Sunday, April 22, 2007
Why Cyclists Ride with Gritted Teeth...
I cycled to meetings at one of my company's offices near Ipswich the other day. It was a 40 mile round trip and was a good test of my recovery time. The outbound trip was almost entirely uphill, and although I never climbed much higher that 150 feet, the continual rising of the route was great for my stamina building... The ride back was a breeze in comparison and even though I'd "rested" in a series of meetings during the day, my legs felt fine and I could have continued riding further. It's great riding in the countryside when the sun is shining and there's a little, cooling breeze. It really affirms the reason for dressing in ridiculously tight and brigtht clothes and jumping on a two-wheel jumble of metal, oil and rubber...

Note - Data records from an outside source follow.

DFT results

Formula; Symmetry; Theory; Result; observed
orthorhombic BaAg6Zn6; Immm; r2SCAN meta-GGA; "spectral width of the hyperbolic regime 0.00 eV; average interband ε₂ between 800 and 2500 nm 50"; -
orthorhombic Ca3Cu2Zn9; Immm; r2SCAN meta-GGA; "absorption cross section per unit volume of a small sphere in water from 400 to 700 nm 20 μm²/μm³; absorption cross section per unit volume of a small sphere in water from 700 to 1350 nm 3.2 μm²/μm³"; -
tetragonal ScZr2Cu; P4mm; r2SCAN meta-GGA; bulk modulus 89 GPa; -
La2InGa2; P4/mbm; r2SCAN meta-GGA; "reflectance at 450 nm 56 %; reflectance at 550 nm 58 %; reflectance at 633 nm 58 %; reflectance at 650 nm 58 %"; -
triclinic Cs2Hg3Sn2S8; P-1; r²SCAN+rVV10; "G 9.2 GPa; Young's modulus 24.1 GPa; Poisson's ratio 0.31; density 5.19 g cm⁻³; hydrostatic bulk modulus 20.4 GPa; universal anisotropy index A^U 1.4"; density = 5.207 g/cm³ (triclinic, calculated from X-ray cell)
monoclinic NiPd6Au2; C2/m; r2SCAN meta-GGA; "Fermi-level DOS projected onto Ni 3d orbitals (per eV per Ni atom) 0.52; Fermi-level DOS projected onto Pd 4d orbitals (per eV per Pd atom) 0.80; Fermi-level DOS projected onto Au 5d orbitals (per eV per Au atom) 0.16"; -
Sr2PtZn3Ge4; P-4m2; r2SCAN meta-GGA; "EFG V_zz (Sr) -0.99 ×10²¹ V/m²; asymmetry parameter of the electric field gradient at Sr 0.45; magnitude of C_Q(Sr) 7.29 MHz; highest ν_NQR(Sr) 1.20 MHz"; -
rhombohedral Ti4Ru; R-3m; r2SCAN meta-GGA; "EFG V_zz (Ru) 2.33 ×10²¹ V/m²; asymmetry parameter of the electric field gradient at Ru 0.00; magnitude of C_Q(Ru) 25.9 MHz; highest ν_NQR(Ru) 7.78 MHz"; -
triclinic Cu6OF11; P1; r2SCAN meta-GGA; "mean atoms-in-molecules (AIM) charge on Cu 1.45 e; mean atoms-in-molecules (AIM) charge on O -0.94 e; mean atoms-in-molecules (AIM) charge on F -0.70 e"; -
K2Pd3Ag; R-3m; r2SCAN meta-GGA; "K 3p orbital occupancy per atom 6.0; normalized first moment of the occupied K 3p projected density of states about E_F -14.06 eV; Pd 4d orbital occupancy per atom 9.5; normalized first moment of the occupied Pd 4d projected density of states about E_F -1.70 eV; Ag 4d orbital occupancy per atom 9.9; normalized first moment of the occupied Ag 4d projected density of states about E_F -4.18 eV"; -
triclinic SrRuO4Cl; P-1; r2SCAN meta-GGA; "m_h* (17° from b) 5.0 mₑ; m_h* at 22° from [1−11] 8.6 mₑ; hole effective mass at 10° from the normal to the bc plane 28 mₑ"; -
monoclinic K2Hg3Ge2Te8; C2; r²SCAN+rVV10; "energy above the ground-state hull 20 meV per atom; cohesion energy 2.53 eV per atom; density 5.75 g cm⁻³; formation energy with SOC -0.380 eV per atom"; -
triclinic Nd2GdAuO6; P-1; r²SCAN shifted to the HSE06 gap; "refractive index n (λ → ∞) 2.12; optical permittivity ε_opt 4.50; refractive index at 589 nm 2.18; long-wavelength Δn 0.237; optical anisotropy Δn (589 nm) 0.279; Abbe number (ν_d) 25"; -
triclinic Ba5Ti2N6; P-1; r2SCAN meta-GGA; "elastic constant C24 -8.4 GPa; elastic constant C25 -4.5 GPa; elastic constant C26 -2.7 GPa; elastic constant C34 1.0 GPa; elastic constant C35 0.0 GPa; elastic constant C36 1.9 GPa"; -
K4P4O8N4H4·4H2O; P21/c; HSE06 hybrid DFT; calculated energy band gap 6.00 eV; -
monoclinic VNi8B2; C2/m; r2SCAN meta-GGA; "magnitude of C_Q(B) 0.346 MHz; highest ν_NQR(B) 0.183 MHz"; -
tetragonal MgPd5As; P4/mmm; r2SCAN meta-GGA; "NN Pd–As separation 2.49 Å; NN Mg–Pd separation 2.81 Å"; -
orthorhombic SrY2Te4; Pnma; r²SCAN+rVV10; "⟨V_Bader⟩(Sr) 21.0 Å^3; ⟨V_Bader⟩(Y) 16.4 Å^3; ⟨V_Bader⟩(Te) 46.3 Å^3"; -
tetragonal Ca2Sc2Ge2O; I4/mmm; r2SCAN meta-GGA; "⟨V_Bader⟩(Ca) 15.0 Å^3; ⟨V_Bader⟩(Sc) 11.0 Å^3; ⟨V_Bader⟩(Ge) 39.6 Å^3; ⟨V_Bader⟩(O) 13.1 Å^3"; -
hexagonal SrBi2O6; P6_3/mcm; r²SCAN shifted to the HSE06 gap; "refractive index n (λ → ∞) 2.00; optical permittivity ε_opt 3.99; refractive index at 589 nm 2.08; long-wavelength Δn 0.066; optical anisotropy Δn (589 nm) 0.064; Abbe number (ν_d) 14"; -
Sr2ZnSbP; Cmc21; r²SCAN+rVV10; "elastic constant C11 114 GPa; elastic constant C12 27.9 GPa; elastic constant C13 17.7 GPa; elastic constant C22 79.0 GPa; elastic constant C23 19.4 GPa; elastic constant C33 69.6 GPa"; -
rhombohedral CaGa2Bi2; R-3m; r²SCAN+rVV10; "G 25.0 GPa; Young's modulus 62.9 GPa; Poisson's ratio 0.26; density 6.73 g cm⁻³; hydrostatic bulk modulus 43.2 GPa; universal anisotropy index A^U 0.93"; -
monoclinic CsNp(SO4)2; P2_1/c; r2SCAN meta-GGA; magnetic polarization J 0.25 T; -
Mg2AgZn3; R-3m; r2SCAN meta-GGA; "absorption cross section per unit volume of a small sphere in water from 400 to 700 nm 8.3 μm²/μm³; absorption cross section per unit volume of a small sphere in water from 700 to 1350 nm 2.6 μm²/μm³"; -
ZrRh7; Fm-3m; r2SCAN meta-GGA; "G 136 GPa; Young's modulus 347 GPa; Poisson's ratio 0.27; density 11.7 g cm⁻³; hydrostatic bulk modulus 252 GPa; universal anisotropy index A^U 0.41"; -
orthorhombic YRhSi2; Cmcm; r2SCAN meta-GGA; "interband ε_2 at 3 eV 10; interband ε_2 at 5 eV 7.6"; -
hexagonal Sc2TiZn6; P6/mmm; r2SCAN meta-GGA; "magnetic polarization J 0.095 T; P(E_F) 7 %"; -
tetragonal Ti12PdAl3; P4/mmm; r2SCAN meta-GGA; "max. atomic-sphere spin moment m_s 0.45 Bohr magnetons; average spin splitting in the highest 1 eV of occupied states 0.040 eV; average spin splitting in the lowest 1 eV of unoccupied states 0.053 eV; stabilization energy of the best altermagnetic state over the best competing magnetic state -6.0 meV per magnetic atom"; -
hexagonal NbRhAl; P6_3/mmc; r2SCAN meta-GGA; "EFG V_zz (Nb) 5.25 ×10²¹ V/m²; asymmetry parameter of the electric field gradient at Nb 0.00; magnitude of C_Q(Nb) 40.6 MHz; highest ν_NQR(Nb) 6.77 MHz; EFG V_zz (Rh) 2.75 ×10²¹ V/m²; asymmetry parameter of the electric field gradient at Rh 0.00"; -
cubic GdTl3; Pm-3m; r2SCAN meta-GGA; "interband ε_2 at 0.5 eV 124; interband ε_2 at 0.75 eV 55; interband ε_2 at 1 eV 41; interband ε_2 at 1.25 eV 35; interband ε_2 at 1.5 eV 28; interband ε_2 at 2 eV 18"; -
tetragonal Ti2Pt2In; P4_2/mnm; r2SCAN meta-GGA; formation energy -0.87 eV per atom; -
orthorhombic TiGe; Cmcm; r2SCAN meta-GGA; N(E_F) 0.45 per eV per atom; -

Tonight I did a 11.8 mile ride around "the block" here in rural Suffolk. I pushed myself hard as I'd promised to get home in time to take my little girl, Abi, to bed. I managed to reach 27.3 mph on the home stretch along North Entrance (the old, pre-bypass A12 to those in the know) into Saxmundham. It's almost completely flat (i.e. not downhill), so that's no mean achievement and the adrenalin buzz I got as I pumped the cranks, rocked the bike in my attempt to break the 30mph speed limit on that stretch, was fantastic. Try it sometime...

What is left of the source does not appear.